(Document extract Opens)

Homemade coleslaw makes a tasty way of enjoying a variety of crunchy raw vegetables - use as a side dish or a filling for jacket potatoes or sandwiches.
Shop bought coleslaw tends to be light on vegetables and heavy on fat-laden mayonnaise. This recipe uses yogurt to give a lighter, healthier variation. And just one 80g serving provides one of your 5-a-day!
Follow a recipe; follow food safety & hygiene rules; use measuring spoons and cups; chop using the bridge/claw safely; use a vegetable peeler safely; use a box grater safely; tidy away.
Chopping board, vegetable peeler, sharp knife, box grater, bowl, spoon.
Ingredients (makes around 20 servings):
- 150g pot of low fat plain yogurt
- 1/2 tsp Dijon mustard
- 2 tbsp low fat mayonnaise
- 1/2 white cabbage
- 2 large carrots
- 1/2 red onion
- Mix the yogurt, mustard and mayonnaise together in a bowl.
- Peel the carrots.

(Document extract Closes)

In the coleslaw recipe, what serving size provides one of your 5-a-day?

(Data shown Opens)

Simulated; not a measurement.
{"formula": "SrLaCuSe3", "space_group": "Pnma", "property": "orbital make-up of the electronic states", "method": {"name": "r²SCAN+rVV10, with Löwdin's projections of the states", "program": "our DFT code", "known_error": "In our tests on 61 crystals, our DFT code and VASP agreed within 0.05 eV on a centre and 1 point on a share nine times in ten, but another choice of orbitals often changes a share by 10 to 60% of itself, and typically moves a centre by 0.1 eV, or by 0.3 for an early metal's d and 0.7 for a metal's p."}, "notes": ["Our DFT code projects the states on free atoms' orbitals, made orthogonal by Löwdin's method, and our own script averages over energy, so counts and shares are approximate.", "A shell's centre is the mean energy of the middle 80% of its filled states, over all its element's atoms, and its marks are the means around their 10% and 90% points. Its count includes its share of the bonds, so a formally empty shell has one too.", "Energies are from the valence-band top, and states are counted down to −12 eV, or −17 for La 5d and Se 4p. A shell may have gaps between its marks, so its centre is a mean and needn't be a level. Weight in a distant band can pull a mark far out, and the centre too.", "The shares of the highest filled and the lowest empty state are means over any states that are degenerate with them. Those within 0.3 eV can differ, since a flatter band nearby can outweigh that state.", "The rest of the states lies in shells that aren't named, such as most elements' outer s, or in no orbital, as between the atoms. Most metals' empty p shells aren't projected on, so their neighbours' counts and shares take in part of that weight.", "The empty d shell of Sr is projected on for the shares, and not for the counts.", "The d shells of Sr and La are wide enough to take in part of the neighbours' states, so their weight in the filled states can be too high.", "The f shell of La is empty in the free atom, so its count is mixed in from other states, and its weight in the filled states depends much on the projection.", "r²SCAN puts the empty f levels of La too low, so their share of the lowest empty states can be too high.", "These states are calculated without spin–orbit coupling, which would split Se 4p.", "The remaining notes are on the crystal's structure and ground state.", "r²SCAN+rVV10 puts Cu's and Ag's filled d levels too high, so such a compound's gap is typically 0.6 to 1.1 eV too narrow, and can close."], "values": {"filled_shells": {"La 5d": {"electrons_per_atom": 1.8, "centre_eV": null, "lower_mark_eV": null, "upper_mark_eV": -1.1}, "La 4f": {"electrons_per_atom": 0.2, "centre_eV": -1.73, "lower_mark_eV": -3.5, "upper_mark_eV": -0.4}, "Cu 3d": {"electrons_per_atom": 9.7, "centre_eV": -1.87, "lower_mark_eV": -3.4, "upper_mark_eV": -0.6}, "Se 4p": {"electrons_per_atom": 4.9, "centre_eV": -2.74, "lower_mark_eV": -4.3, "upper_mark_eV": -0.7}}, "shares_within_0.3_eV_of_the_valence_band_top_percent": {"Se 4p": 55, "Cu 3d": 35, "La 5d": 3, "Sr 4d": 2, "La 4f": 2, "the rest": 3}, "shares_within_0.3_eV_of_the_conduction_band_bottom_percent": {"La 5d": 66, "Sr 4d": 11, "Se 4p": 8, "La 4f": 5, "Cu 3d": 3, "the rest": 7}, "shares_of_the_highest_filled_state_percent": {"Se 4p": 62, "Cu 3d": 30, "La 5d": 4, "La 4f": 1, "Sr 4d": 1, "the rest": 2}, "shares_of_the_lowest_empty_state_percent": {"La 5d": 66, "Sr 4d": 11, "Se 4p": 8, "Cu 3d": 5, "La 4f": 3, "the rest": 7}}, "structure": {"cell": {"a": 8.546, "b": 4.159, "c": 16.811}, "sites": [["Sr", "4c", 0.2376, 0.25, 0.0341], ["La", "4c", 0.4106, 0.25, 0.787], ["Cu", "4c", 0.3758, 0.25, 0.3635], ["Se", "4c", 0.1136, 0.25, 0.4218], ["Se", "4c", 0.3166, 0.25, 0.2203], ["Se", "4c", 0.4892, 0.25, 0.607]], "relaxed_in": "r²SCAN+rVV10", "starting_structure": "a calculated one from the Materials Project"}, "ground_state": {"method": "r²SCAN+rVV10", "program": "our DFT code", "energy_above_hull_meV_per_atom": 12, "magnetic_order": "none"}, "notes_on_the_results": {"notes": ["Part of La 5d lies far down, among the s bands, which pull its lower mark down to −11.1 eV, and can pull its centre too, which comes out at −3.60 eV, so neither is given as a value.", "The remaining notes are on the crystal's structure and ground state.", "The crystal lies 12 meV per atom above another structure of this formula, one built by analogy with a form of SrLaCuS₃, in space group Pnma too but with its atoms arranged differently."]}, "run_times": {"this_property": ["Our DFT code, r²SCAN+rVV10 single point with density of states, 2 runs (24 atoms, 84 k-points, 364-point k-mesh for the density of states): 63 s to 3.0 min each on 16 vCPUs.", "Of these, the runs added for the analysis of the shells (methods run: r²SCAN+rVV10) used 47 vCPU-minutes.", "Of these, the runs added for the analysis of the band edges (methods run: r²SCAN+rVV10) used 17 vCPU-minutes.", "A calculation may also rest on runs that weren't added for it."]}}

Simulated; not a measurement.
{"formula": "Bi8Se7", "space_group": "P-3m1", "property": "Seebeck coefficient against doping and temperature", "of": {"carriers": "electrons"}, "method": {"name": "Boltzmann equation at a constant relaxation time, on r²SCAN's bands with spin–orbit coupling and without rVV10", "program": "The DFT code and BoltzTraP2 26.3.1", "known_error": "In our tests on six undoped semimetals at 300 K, it had the wrong sign in four, and missed the measured coefficients by 9 to 177 μV/K. In later tests with the DFT code on ScAs and WSi₂, whose bands overlap by over 1 eV, it had the right signs, and missed their small coefficients by up to 7 μV/K. Our only test on a doped crystal whose bands overlap by over 0.1 eV in r²SCAN was Cu₃SbSe₄, which is really a semiconductor, and there it missed measured coefficients by up to 340 μV/K."}, "notes": ["BoltzTraP2 interpolated the bands from 31 k-points that symmetry leaves distinct, and misses further points near the edges by about 24 meV.", "Each mass is that of one parabolic band with as many electrons and the same conductivity or Seebeck coefficient. Those are of the electrons alone, and count the undoped crystal's own among them.", "While one sign of carrier conducts, the coefficient depends on how the relaxation time changes with energy, and not on its length. The second set of values has scattering in proportion to the density of states, which in doped crystals missed measurements by more, nearly always falling short, and sometimes had the wrong sign. Among undoped semimetals it had the measured sign in CoSi, NbP, NbAs, TaAs and ScAs, but on r²SCAN's bands not in Fe₂VAl.", "Doping only moves the Fermi level in the static crystal's bands, which is crude at 10²¹ per cm³. Phonon drag and polarons are left out, and whether the crystal can be so doped or so heated isn't calculated."], "caution": "Some of these results are doubtful; see the notes after them.", "structure": {"cell": {"a": 4.237, "c": 87.811}, "sites": [["Bi", "2c", 0, 0, 0.0685], ["Bi", "2c", 0, 0, 0.1356], ["Bi", "2c", 0, 0, 0.3333], ["Bi", "2c", 0, 0, 0.4004], ["Bi", "2d", "1/3", "2/3", 0.0213], ["Bi", "2d", "1/3", "2/3", 0.0883], ["Bi", "2d", "1/3", "2/3", 0.2861], ["Bi", "2d", "1/3", "2/3", 0.3532], ["Bi", "2d", "1/3", "2/3", 0.4901], ["Bi", "2d", "1/3", "2/3", 0.5571], ["Bi", "2d", "1/3", "2/3", 0.7567], ["Bi", "2d", "1/3", "2/3", 0.8216], ["Se", "1a", 0, 0, 0], ["Se", "2c", 0, 0, 0.1954], ["Se", "2c", 0, 0, 0.265], ["Se", "2c", 0, 0, 0.4603], ["Se", "2d", "1/3", "2/3", 0.1567], ["Se", "2d", "1/3", "2/3", 0.2263], ["Se", "2d", "1/3", "2/3", 0.4217], ["Se", "2d", "1/3", "2/3", 0.6169], ["Se", "2d", "1/3", "2/3", 0.6964], ["Se", "2d", "1/3", "2/3", 0.8819], ["Se", "2d", "1/3", "2/3", 0.9614]], "relaxed_in": "r²SCAN+rVV10", "starting_structure": "a calculated one from the Materials Project"}, "values": {"seebeck_coefficient_microvolt_per_K": null}, "ground_state": {"method": "r²SCAN+rVV10", "program": "dft", "energy_above_hull_meV_per_atom": 6, "magnetic_order": "none"}, "notes_on_the_results": {"notes": ["The interpolation misses further points near the edges by about 24 meV, which is more than our check allows. So the figures are only a guide, and aren't counted as this crystal's values.", "The undoped crystal's own electrons and holes change the coefficient by 10 μV/K or more up to 10²⁰ per cm³ at 300 K, up to 10²¹ at 600 K and up to 10²¹ at 900 K, and the second set's often at heavier doping and lower temperature too. Those values hang on the overlap, and on giving electrons and holes the same relaxation time. r²SCAN can close a real gap.", "The bands have an overlap of 0.48 eV, against an overlap of 0.12 eV without spin–orbit coupling. A narrow gap or an overlap can change much with the method, and these results with it.", "Within 0.3 eV of their bottom, the conduction bands have minima at a point near k = (0.06, 0.05, 0.5) (6 valleys, shared by 2 bands), at a point near k = (0.33, 0, 0) (6 valleys, 0.09 eV higher), at a point near k = (0.28, 0, 0.5) (6 valleys, 0.16 eV higher) and at a point near k = (0.19, 0, 0.5) (6 valleys, 0.25 eV higher). Here k is in the reciprocal axes of the conventional cell. Valleys with a barrier of under 15 meV between them count as one.", "If the real crystal has a gap, even HSE06 may leave it too narrow or closed, since the structure was relaxed without one, which can move the bonds that set it.", "The undoped values hang on the overlap, and the coefficient above all on the assumption that electrons and holes have the same relaxation time.", "The values without an axis are for grains of all orientations side by side. It can conduct under 5% as well along c as it does at best, so the coefficient there is of little use, and a few carriers of the other sign can set it.", "The highest power factor is sought among the dopings of 10¹⁷ to 10²¹ per cm³ that give the coefficient the carriers' own sign, and leave the Fermi level within 0.5 eV of the overlap. At 300, 600 and 900 K its coefficient is under 100 μV/K in size, so the carriers' own conduction of heat would leave a poor thermoelectric.", "The remaining notes are on the crystal's structure and ground state.", "The ground state's bands, in r²SCAN+rVV10, touch or overlap only slightly, and that functional can close a real gap."]}, "run_times": {"this_property": ["r²SCAN single point (45 atoms, 27 k-points): 17 s on 16 vCPUs (Intel Xeon 6975P-C).", "r²SCAN single point (45 atoms, 144 k-points): 84 s on 16 vCPUs (Intel Xeon).", "r²SCAN single point with band energies, 3 runs (45 atoms, 81 k-points): from 1.7 min (bands at 23 k-points) to 2.2 min (bands at 21 k-points) on 16 vCPUs (Intel Xeon), summing to 5.8 min.", "r²SCAN+SOC single point with band energies, 2 runs (45 atoms, 100 k-points): 2.5 min (bands at 12 k-points) and 11 min (bands at 43 k-points) on 16 vCPUs.", "BoltzTraP2, band interpolation and Boltzmann transport (45 atoms, 41 bands, 31 irreducible k-points): 4 s on 4 vCPUs (AMD EPYC).", "BoltzTraP2, band interpolation and search for valleys (45 atoms, 41 bands, 31 irreducible k-points): 2 s on 4 vCPUs (AMD EPYC).", "Together these used 5.7 vCPU-hours."]}}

(Data shown Closes)

▶ [Answer section] One 80g serving.